TASK BRIEF: Please check statements (a), (b) and (c) against the text on monitoring accounts receivable, answering yes or no for each and quoting the exact words that decide it. (a) A computerized accounting system lets you produce the Aging Summary Report automatically; (b) in the example, customers are cut off from future purchases once their payments are more than 30 days late; (c) the collections process usually begins with letters.

SELECTED TEXT:
Monitoring Accounts Receivable

If you keep the books manually, you collect the necessary information from each customer account. Otherwise, if you keep the books in a computerized accounting system, you can generate this report automatically. Either way, your Aging Summary Report should look similar to this example report:

Aging Summary Report — As of May 1
Customer Current 31–60 Days 61–90 Days >90 Days
S. Smith $84.32 $46.15
J. Doe $65.78
H. Harris $89.54
M. Man $125.35
Totals $173.86 $46.15 $65.78 $125.35

The Aging Summary Report quickly tells you which customers are behind in their bills. In the case of this example, customers are cut off from future purchases when their payments are more than 60 days late, so J. Doe and M. Man aren’t able to buy on store credit until their bills are paid in full.

Give a copy of your Aging Summary Report to the sales manager so he can alert staff to problem customers. He can also arrange for the appropriate collections procedures. Each business sets up its own collections process, but usually it starts with a phone call, followed by letters, and possibly even legal action, if necessary.

EXCERPTED DATA:
Trigonal Sr2MgAg from first principles

Sr2MgAg was modelled from Sr2MgZn (R3m) by replacing Zn by Ag.

Method
r2SCAN: meta-GGA DFT (our DFT code), gave the structure
HSE06: hybrid DFT (our DFT code), relaxed for itself

Computing times, on virtual CPUs of a shared AMD EPYC server
Method | k-points | One run
r2SCAN (our DFT code) | 9×9×9 | 72 s on 1 CPU
r2SCAN+SOC (our DFT code) | 9×9×9 | 93 s on 2 CPUs
HSE06 (our DFT code) | 7×7×7 | 43 s on 6 CPUs
One run is the wall time to compute the 4-atom cell from scratch, at fixed geometry with those k-points, plus any analysis of its bands, orbitals and charges, which differs between methods.

The plasma energy is the unscreened one, from the bands' slopes on the Fermi surface, which was sampled on a fine grid of its own, and not on the k-mesh. It is not the plasmon's energy, which is shifted by transitions between bands. Among metals that have been measured, Drude fits to optical data mostly come within 10% of such values for simple and noble metals. They are up to about 40% lower for transition metals and their compounds, and lower still for strongly correlated ones. The mean over directions is a root mean square. The resistivity is only the part that phonons cause in a perfect, ordered crystal, by the Boltzmann equation with harmonic phonons and no thermal expansion. In tests, half of 74 compounds measured 1.1 to 2 times r2SCAN's value, or 1.2 to 2.1 times PBEsol's, in part from their defects. A quarter measured more, carbides often several times as much, and a few about a third less than was computed. The mean over directions is the inverse of the mean conductivity, and is near a polycrystal's value. HSE06 tends to make a metal's bands too wide and its moments too large, so a GGA is often nearer to measurement.

Structure
Trigonal, R3m (No. 160, hexagonal axes), with a = 4.738 Å, c = 23.998 Å
Mg 3a (0, 0, 0.4245)
Ag 3a (0, 0, 0.7587)
Sr 3a (0, 0, 0.9997), 3a (0, 0, 0.1833)

Stability
At 0 K, r2SCAN finds no imaginary vibration in a supercell of 256 atoms.

Properties
Method | Formation energy (eV/atom) | Volume per atom (Å³) | Resistivity from phonons at 300 K (mean over directions), in μΩ cm | Drude plasma energy (mean over directions), in eV
r2SCAN | −0.109 | 38.87 | 16.2 | 4.31
HSE06 | −0.110 | 39.63 | n/a | n/a

It has no band gap in r2SCAN. It has none in HSE06 either. LDA in the program VASP disagrees on the volume per atom, giving 35.22 Å³. Local-orbital PBEsol in the program SIESTA disagrees on the volume per atom, giving 36.00 Å³. Local-orbital PBEsol in the program CP2K has no result, as it failed a test of convergence.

Computed properties of ZnAl3 (Cmmm)

The starting structure is a calculated one from the Alexandria database (agm003190367).

Our DFT code relaxed the cell in r2SCAN, with our DFT code's soft PAW datasets, plane waves to 500 eV, Gaussian smearing of 0.1 eV. A copy was also relaxed with the hybrid HSE06 (our DFT code).

Computing times, on virtual CPUs of a shared AMD EPYC server
Method | k-points | One run
r2SCAN (our DFT code) | 9×9×14 | 42 s on 1 CPU
r2SCAN+SOC (our DFT code) | 9×9×14 | 76 s on 1 CPU
SCAN+rVV10 (VASP) | 9×9×14 | not given
HSE06 (our DFT code) | 7×7×11 | 34 s on 2 CPUs
One run is the wall time to compute the 4-atom cell from scratch, at fixed geometry with those k-points, plus any analysis of its bands, orbitals and charges, which differs between methods.

The plasma energy is the unscreened one, from the bands' slopes on the Fermi surface, which was sampled on a fine grid of its own, and not on the k-mesh. It is not the plasmon's energy, which is shifted by transitions between bands. Among metals that have been measured, Drude fits to optical data mostly come within 10% of such values for simple and noble metals. They are up to about 40% lower for transition metals and their compounds, and lower still for strongly correlated ones. The mean over directions is a root mean square. The resistivity is only the part that phonons cause in a perfect, ordered crystal, by the Boltzmann equation with harmonic phonons and no thermal expansion. In tests, half of 74 compounds measured 1.1 to 2 times r2SCAN's value, or 1.2 to 2.1 times PBEsol's, in part from their defects. A quarter measured more, carbides often several times as much, and a few about a third less than was computed. The mean over directions is the inverse of the mean conductivity, and is near a polycrystal's value. HSE06 tends to make a metal's bands too wide and its moments too large, so a GGA is often nearer to measurement.

Formation energy (eV/atom): r2SCAN gives 0.028, HSE06 gives 0.023
Volume per atom (Å³): r2SCAN gives 15.64, HSE06 gives 16.13
Resistivity from phonons at 300 K (mean over directions), in μΩ cm: r2SCAN gives 3.97
Drude plasma energy (mean over directions), in eV: r2SCAN gives 10.58

It has no band gap in r2SCAN, and the states at the Fermi level are mainly Al p and Al s. It has none in HSE06 either.

At 0 K, r2SCAN finds no imaginary vibration in a supercell of 180 atoms. In r2SCAN it is unstable against its elements.

The crystal is orthorhombic (Cmmm). Its primitive cell in POSCAR format:
ZnAl3
1.0
2.7965 -3.9987 0
2.7965 3.9987 0
0 0 2.7973
Al Zn
3 1
Direct
0.5 0.5 0
0 0.5 0.5
0.5 0 0.5
0 0 0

FINAL ANSWER:
(a) Yes: "if you keep the books in a computerized accounting system, you can generate this report automatically"
(b) No: "customers are cut off from future purchases when their payments are more than 60 days late"
(c) No: "usually it starts with a phone call, followed by letters"